TEXT SECTION:
- Opening Delimiter -
Table of contents
1. Introduction
2. Background
3. CLI Design
-
3.1 Lexical analysis
3.2 Syntax analysis
3.3 Data structure
4. CLI Development
-
4.1 Scanner
4.2 Parser
4.3 The graph and the command execution
5. Conclusions
6. References
1. Introduction
The configuration, maintenance a monitoring of embedded devices or dedicated servers that need human interaction at least once, such as routers, switchers and firewalls, can provide several interfaces that allow these operations. These interfaces usually are of two types: Command Line Interface (CLI) and Graphical User Interface (GUI).
A GUI, given its user-friendly nature, it’s becoming a common tool for interacting with an embedded system, specially when the device is a home appliance such as a Set Top Box or a mobile telephone.
However, the default and usually the most powerful tool is the CLI. Most embedded devices provide it given that is extremely useful during the development stages of the system and usually allows more advanced operations that are not present in the GUI. Virtually all telecommunications devices provide a CLI for management. Another very useful case of a CLI in which is the only way for interacting with the system is a bootloader.
For the above reasons, the CLI becomes an important topic during the development cycle of an embedded system or a server.
- Closing Delimiter -
EXERCISE OBJECTIVE: According to the text on command line interfaces, what do virtually all telecommunications devices provide for management?

INFORMATION PROVIDED:
- Opening Delimiter -
Relaxed structures from a DFT study of self-trapped holes (a peroxide at charge +2) in amorphous InGaZnO4 of low density (4.75 g/cm³)

They can include metastable forms and reference structures, such as a clean host or a free molecule. Learned potentials proposed many of the starting structures, and made any amorphous part.

A periodic cell (24 Ga, 24 In, 96 O and 24 Zn atoms, charge +2), relaxed in r2SCAN:
168
Lattice="13.7357 0 0 0 13.7357 0 0 0 13.7357" pbc="T T T"
O 13.139 3.213 0.025
Ga 9.723 1.892 0.065
O 4.668 5.026 0.057
O 12.167 10.11 0.088
O 7.907 1.279 0.226
Ga 9.314 5.075 0.174
O 9.158 9.634 0.156
O 6.631 7.467 0.264
Ga 13.027 11.722 0.27
O 9.12 12.502 0.309
Ga 6.3 5.7 0.531
Zn 2.723 9.436 0.461
Zn 5.189 8.487 0.731
O 10.227 3.55 0.768
O 6.425 11.932 0.791
O 0.996 11.607 0.927
O 11.931 12.988 0.949
Zn 8.308 8.11 1.013
In 1.386 3.37 1.078
O 1.901 5.496 1.107
In 4.301 1.929 1.167
Ga 12.03 3.857 1.445
O 9.143 6.407 1.42
O 1.02 8.901 1.358
Zn 2.055 13.325 1.429
O 0.636 1.015 1.524
O 4.065 13.569 1.504
In 8.346 11.018 1.553
O 11.764 5.691 1.653
In 0.131 6.388 1.663
O 4.215 9.662 1.798
O 9.891 1.101 1.987
Zn 7.878 0.923 2.194
Ga 10.73 13.271 2.333
O 2.814 2.769 2.436
O 0.059 4.224 2.426
O 6.345 5.427 2.368
O 7.744 9.302 2.527
Zn 5.547 12.395 2.559
O 8.164 2.78 2.822
Ga 10.351 6.121 2.788
In 0.896 10.542 2.799
O 5.351 2.674 2.935
O 9.784 11.81 2.927
O 11.708 2.835 2.986
Ga 6.769 3.825 3.145
O 6.691 0 3.274
Zn 0.103 0.223 3.325
Ga 9.903 2.742 3.4
Zn 3.754 4.002 3.407
O 1.518 12.605 3.368
O 13.704 7.1 3.533
O 12.721 10.2 3.508
Ga 4.121 9.662 3.619
O 12.025 13.208 3.705
O 10.514 7.63 3.796
O 9.793 4.715 3.907
Zn 12.316 8.391 3.865
Zn 8.721 8.694 4.02
O 4.676 11.406 3.953
In 5.914 6.616 4.055
In 13.343 3.315 4.192
O 2.319 9.922 4.179
Zn 5.564 1.101 4.297
O 4.191 5.43 4.419
In 11.133 11.184 4.388
O 4.619 8.161 4.546
O 7.839 7.025 4.612
In 3.034 12.361 4.803
O 10.058 1.665 4.909
O 6.869 4.532 4.912
O 3.787 0.547 5.042
O 13.653 1.421 5.003
Zn 11.686 0.626 5.191
Ga 8.6 5.383 5.188
Ga 0.037 6.585 5.295
O 9.802 9.716 5.363
Zn 3.409 6.798 5.489
O 13.635 4.753 5.591
O 1.603 7.415 5.886
O 12.521 7.809 5.856
Zn 1.865 9.583 6.019
O 5.732 1.915 6.105
In 10.527 7.874 6.199
O 11.247 11.889 6.282
Ga 6.661 3.439 6.447
O 2.474 11.412 6.531
Ga 3.88 1.48 6.602
O 9.529 6.14 6.591
O 8.503 3.661 6.697
Zn 0.397 0.932 6.874
In 9.789 2.066 6.895
O 11.517 0.815 7.157
Zn 10.066 10.63 7.217
Zn 13.18 4.085 7.38
O 3.614 6.378 7.425
O 3.451 3.008 7.47
O 11.263 3.566 7.625
O 2.435 0.583 7.656
O 13.631 12.96 7.676
O 1.302 9.113 7.813
Ga 11.8 12.81 7.814
O 6.154 4.262 7.982
In 1.714 6.954 7.969
O 10.096 8.887 8.019
In 9.713 4.893 8.205
O 13.726 5.755 8.172
O 0.112 2.372 8.256
In 1.751 12.238 8.252
In 4.174 4.743 8.489
O 10.409 11.869 8.713
O 1.48 10.103 8.905
O 9.578 1.658 8.965
In 2.134 2.322 8.985
In 11.776 1.986 9.108
O 2.329 4.354 9.512
O 10.875 6.139 9.459
Ga 6.78 3.831 9.696
Ga 12.704 6.062 9.652
O 8.488 4.458 9.812
In 10.744 8.244 9.786
O 12.81 7.93 9.889
O 11.85 13.702 9.881
O 1.932 7.196 10.048
O 6.794 2.025 10.265
O 1.476 12.618 10.278
Ga 10.307 12.629 10.347
O 5.202 4.46 10.414
In 0.794 8.855 10.422
Ga 8.594 1.524 10.491
O 11.613 3.344 10.606
O 3.393 1.833 10.742
Ga 1.621 5.517 10.738
Zn 13.559 13.545 10.697
Zn 9.941 4.156 11.147
O 13.566 5.266 11.09
O 8.838 13.509 11.107
Zn 5.268 1.158 11.192
O 0.435 1.597 11.662
Zn 13.037 3.499 11.819
O 10.76 8.439 11.801
O 10.741 11.501 11.765
O 8.965 2.601 11.995
O 5.733 13.223 11.994
Ga 2.228 1.318 12.114
In 4.14 3.796 12.072
O 2.6 5.183 12.186
O 0.753 9.801 12.203
In 1.704 11.751 12.189
O 10.267 5.537 12.437
O 13.495 12.772 12.541
Zn 11.555 6.829 12.693
Ga 10.538 9.957 12.792
O 11.122 1.086 12.913
In 7.546 13.16 12.945
O 5.345 2.274 12.993
Zn 7.191 2.825 12.951
O 3.374 10.798 12.95
Zn 10.664 12.967 13.045
O 2.63 13.495 12.966
O 2.724 2.581 13.393
O 7.572 4.606 13.535
O 13.187 7.223 13.51
O 3.583 7.836 13.532
In 4.551 12.367 13.492
In 13.086 0.987 13.6
Ga 13.633 8.966 13.637
Ga 3.145 6.129 13.684

A periodic cell (24 Ga, 24 In, 96 O and 24 Zn atoms, charge +2), relaxed in HSE06:
168
Lattice="13.7357 0 0 0 13.7357 0 0 0 13.7357" pbc="T T T"
O 13.139 3.203 0.038
Ga 9.727 1.882 0.08
O 4.658 5.053 0.059
O 9.166 9.64 0.136
O 12.172 10.119 0.054
O 7.915 1.265 0.23
Ga 9.31 5.068 0.181
O 6.627 7.457 0.266
Ga 13.041 11.719 0.268
O 9.109 12.493 0.29
Ga 6.296 5.696 0.546
Zn 2.712 9.448 0.465
Zn 5.16 8.479 0.657
O 10.227 3.545 0.765
O 6.423 11.932 0.775
O 11.932 12.973 0.941
Zn 8.305 8.116 0.997
O 0.99 11.608 0.959
In 1.387 3.379 1.07
O 1.852 5.504 1.051
In 4.294 1.932 1.163
O 9.156 6.414 1.411
O 1.006 8.926 1.359
Zn 2.053 13.314 1.434
O 0.632 0.998 1.523
Ga 12.024 3.843 1.451
In 8.365 11.014 1.534
O 4.064 13.581 1.477
O 11.761 5.667 1.683
In 0.102 6.373 1.664
O 4.21 9.62 1.792
O 9.9 1.092 1.994
Zn 7.892 0.92 2.208
Ga 10.746 13.267 2.329
O 2.826 2.791 2.408
O 0.067 4.202 2.429
O 6.337 5.418 2.382
O 7.774 9.318 2.514
Zn 5.555 12.393 2.548
O 8.17 2.781 2.828
Ga 10.341 6.121 2.793
In 0.884 10.542 2.816
O 5.357 2.667 2.937
O 9.799 11.804 2.912
O 11.692 2.86 3.01
Ga 6.772 3.818 3.158
Zn 0.115 0.215 3.34
O 6.695 13.727 3.277
Ga 9.896 2.759 3.429
Zn 3.779 3.989 3.415
O 1.528 12.597 3.392
O 13.695 7.087 3.527
O 12.721 10.197 3.544
Ga 4.111 9.649 3.605
O 12.025 13.209 3.705
O 10.502 7.625 3.802
O 9.769 4.729 3.917
Zn 12.309 8.38 3.876
O 4.663 11.395 3.931
Zn 8.708 8.695 4.027
In 5.902 6.611 4.058
In 13.338 3.319 4.192
O 2.314 9.914 4.174
Zn 5.583 1.087 4.32
O 4.202 5.424 4.431
In 11.126 11.186 4.386
O 4.621 8.156 4.538
O 7.81 7.029 4.625
In 3.05 12.353 4.807
O 10.049 1.683 4.934
O 6.883 4.512 4.925
O 13.645 1.434 5.001
O 3.808 0.525 5.07
Zn 11.672 0.632 5.184
Ga 8.587 5.403 5.198
Ga 0.038 6.578 5.291
O 9.806 9.713 5.365
Zn 3.418 6.793 5.503
O 13.62 4.747 5.588
O 1.602 7.391 5.887
O 12.506 7.78 5.854
Zn 1.874 9.595 6.02
O 5.752 1.901 6.131
In 10.524 7.88 6.205
O 11.205 11.919 6.263
Ga 6.675 3.428 6.463
O 2.492 11.421 6.538
Ga 3.899 1.46 6.623
O 9.517 6.155 6.6
O 8.508 3.656 6.728
Zn 0.372 0.94 6.886
In 9.802 2.078 6.916
O 11.532 0.83 7.161
Zn 10.037 10.647 7.211
Zn 13.183 4.094 7.391
O 3.618 6.38 7.445
O 3.473 2.998 7.472
O 13.628 12.941 7.645
O 2.449 0.581 7.677
O 11.261 3.573 7.651
O 1.303 9.112 7.808
Ga 11.796 12.815 7.794
O 6.153 4.262 7.986
In 1.722 6.96 7.964
O 10.112 8.899 8.015
In 9.719 4.909 8.207
O 0.006 5.766 8.179
In 1.742 12.237 8.243
O 0.122 2.374 8.269
In 4.183 4.74 8.487
O 10.416 11.883 8.704
O 1.458 10.076 8.877
O 9.585 1.644 8.968
In 2.15 2.326 8.972
In 11.774 1.988 9.12
O 10.898 6.155 9.439
O 2.341 4.352 9.489
Ga 6.788 3.841 9.694
Ga 12.724 6.081 9.655
O 8.497 4.464 9.804
In 10.758 8.246 9.767
O 12.817 7.941 9.923
O 11.857 13.71 9.878
O 1.921 7.198 10.037
O 6.799 2.033 10.253
O 1.456 12.58 10.261
Ga 10.309 12.641 10.335
O 5.207 4.455 10.415
In 0.809 8.858 10.426
Ga 8.59 1.52 10.487
O 11.611 3.328 10.62
O 3.383 1.835 10.735
Ga 1.635 5.51 10.713
Zn 13.559 13.539 10.711
O 13.587 5.254 11.071
O 8.836 13.507 11.096
Zn 5.265 1.167 11.172
Zn 9.938 4.146 11.158
O 0.435 1.586 11.683
Zn 13.04 3.5 11.824
O 10.723 8.458 11.77
O 10.743 11.517 11.751
O 8.958 2.587 11.994
O 5.742 13.237 11.991
Ga 2.232 1.328 12.116
In 4.159 3.81 12.083
O 2.625 5.186 12.153
O 0.772 9.793 12.204
In 1.718 11.753 12.171
O 10.257 5.533 12.447
O 13.52 12.766 12.551
Zn 11.504 6.872 12.694
Ga 10.536 9.973 12.767
O 11.13 1.084 12.938
In 7.546 13.16 12.94
O 2.639 13.494 12.936
O 5.339 2.288 13.001
Zn 7.198 2.816 12.968
O 3.376 10.82 12.954
Zn 10.664 12.966 13.051
O 2.723 2.59 13.389
O 13.135 7.239 13.543
O 3.544 7.844 13.493
In 4.555 12.384 13.474
In 13.095 0.981 13.604
O 7.566 4.598 13.562
Ga 13.632 8.967 13.637
Ga 3.124 6.136 13.659

A periodic cell (24 Ga, 24 In, 96 O and 24 Zn atoms, charge +1, net moment 1 μB), relaxed in HSE06:
168
Lattice="13.7357 0 0 0 13.7357 0 0 0 13.7357" pbc="T T T"
O 4.642 4.998 0.046
O 12.222 10.115 0.014
Ga 9.745 1.873 0.083
O 13.097 3.234 0.079
O 9.19 9.609 0.133
Ga 13.147 11.7 0.148
O 7.938 1.244 0.224
Ga 9.3 5.057 0.203
O 6.607 7.44 0.281
O 9.133 12.46 0.266
Ga 6.266 5.672 0.53
Zn 2.684 9.41 0.457
Zn 5.137 8.459 0.699
O 10.212 3.537 0.796
O 6.419 11.905 0.768
O 12 12.931 0.862
In 1.381 3.343 1.023
O 1.837 5.465 1.029
Zn 8.297 8.094 0.99
O 1.016 11.593 1.003
In 4.254 1.886 1.118
O 9.154 6.403 1.435
O 0.983 8.886 1.376
O 4.008 13.526 1.415
Ga 12.013 3.846 1.492
In 8.353 10.991 1.511
Zn 2.046 13.239 1.545
O 0.637 0.944 1.554
In 0.108 6.344 1.696
O 11.757 5.655 1.773
O 4.165 9.572 1.841
O 9.926 1.051 1.968
Zn 7.916 0.875 2.197
Ga 10.782 13.218 2.248
O 2.81 2.76 2.38
O 0.091 4.171 2.444
O 6.333 5.394 2.369
O 7.775 9.296 2.51
Zn 5.5 12.342 2.538
O 8.161 2.739 2.836
Ga 10.315 6.105 2.836
In 0.871 10.503 2.829
O 5.347 2.639 2.894
O 9.818 11.77 2.852
O 11.673 2.862 3.043
Ga 6.759 3.788 3.141
O 6.688 13.671 3.223
Zn 0.102 0.183 3.367
Ga 9.88 2.759 3.448
Zn 3.774 3.969 3.356
O 1.508 12.554 3.475
O 13.714 7.075 3.56
O 12.718 10.172 3.591
Ga 4.069 9.619 3.651
O 12.007 13.182 3.669
O 10.497 7.612 3.842
Zn 12.311 8.353 3.881
O 9.734 4.713 3.951
Zn 8.688 8.668 4.033
O 4.615 11.37 3.962
In 5.895 6.575 4.054
In 13.345 3.305 4.204
O 2.274 9.893 4.246
Zn 5.591 1.057 4.256
O 4.163 5.413 4.372
In 11.109 11.183 4.364
O 7.798 7.004 4.647
O 4.621 8.128 4.574
O 9.999 1.665 4.94
O 6.834 4.51 4.903
In 3.008 12.29 4.93
O 3.847 0.457 4.99
O 13.589 1.409 4.976
Zn 11.597 0.571 5.173
Ga 8.565 5.367 5.257
Ga 0.041 6.574 5.325
O 9.787 9.724 5.356
Zn 3.419 6.755 5.5
O 13.631 4.743 5.597
O 1.615 7.392 5.925
O 12.522 7.8 5.883
O 5.724 1.914 6.055
Zn 1.801 9.565 6.099
In 10.527 7.899 6.208
O 11.109 12.018 6.211
Ga 6.644 3.428 6.445
Ga 3.869 1.434 6.526
O 9.511 6.188 6.625
O 8.487 3.721 6.681
O 2.44 11.345 6.687
Zn 0.355 0.905 6.83
In 9.793 2.139 6.908
O 11.501 0.852 7.155
Zn 10.003 10.691 7.175
O 2.369 0.53 7.357
Zn 13.202 4.091 7.406
O 3.63 6.249 7.425
O 3.485 2.852 7.579
O 11.239 3.62 7.641
O 13.593 12.885 7.606
Ga 11.774 12.837 7.78
O 6.13 4.21 7.993
In 1.767 6.855 7.975
O 10.12 8.953 8.001
O 1.221 9.09 7.959
O 13.714 5.8 8.146
O 0.071 2.368 8.203
In 9.753 4.976 8.248
In 1.734 12.415 8.367
In 4.138 4.613 8.544
O 10.419 11.885 8.694
O 9.571 1.692 8.955
In 2.085 2.122 9
In 11.77 2.015 9.091
O 10.941 6.246 9.448
O 2.249 4.285 9.47
Ga 6.794 3.858 9.705
Ga 12.773 6.202 9.653
In 10.83 8.345 9.747
O 8.506 4.496 9.809
O 12.895 8.077 9.838
O 11.843 13.734 9.879
O 1.575 0.224 9.969
O 1.908 7.214 10.017
O 1.637 11.032 9.958
In 0.934 9.066 10.218
O 6.828 2.054 10.279
Ga 10.329 12.644 10.33
O 5.221 4.482 10.436
Ga 8.61 1.53 10.492
O 11.614 3.329 10.622
Zn 13.547 0.036 10.737
Ga 1.632 5.51 10.701
O 3.528 1.972 10.779
O 13.569 5.314 11.07
O 8.859 13.513 11.087
Zn 5.304 1.156 11.201
Zn 9.945 4.139 11.171
O 10.75 11.5 11.733
Zn 13.046 3.531 11.836
O 10.758 8.457 11.757
Ga 2.225 1.217 11.926
O 0.38 1.698 11.859
O 8.979 2.587 12.008
In 1.81 11.601 11.97
O 5.79 13.202 11.96
In 4.122 3.724 12.06
O 2.613 5.142 12.138
O 0.842 9.643 12.212
O 13.661 12.689 12.407
O 10.239 5.524 12.466
O 2.745 13.359 12.627
Zn 11.495 6.856 12.681
Ga 10.574 9.962 12.777
O 11.15 1.074 12.942
In 7.563 13.145 12.94
O 5.367 2.26 13.033
Zn 7.207 2.805 12.983
O 3.421 10.736 12.964
Zn 10.686 12.954 13.024
O 2.689 2.446 13.361
In 4.546 12.352 13.41
O 3.546 7.796 13.529
In 13.108 1 13.645
O 7.562 4.592 13.564
Ga 3.119 6.089 13.641
O 13.084 7.19 13.605
Ga 13.65 8.898 13.603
- Closing Delimiter -
RESPONSE TO THIS TASK: A CLI (Command Line Interface).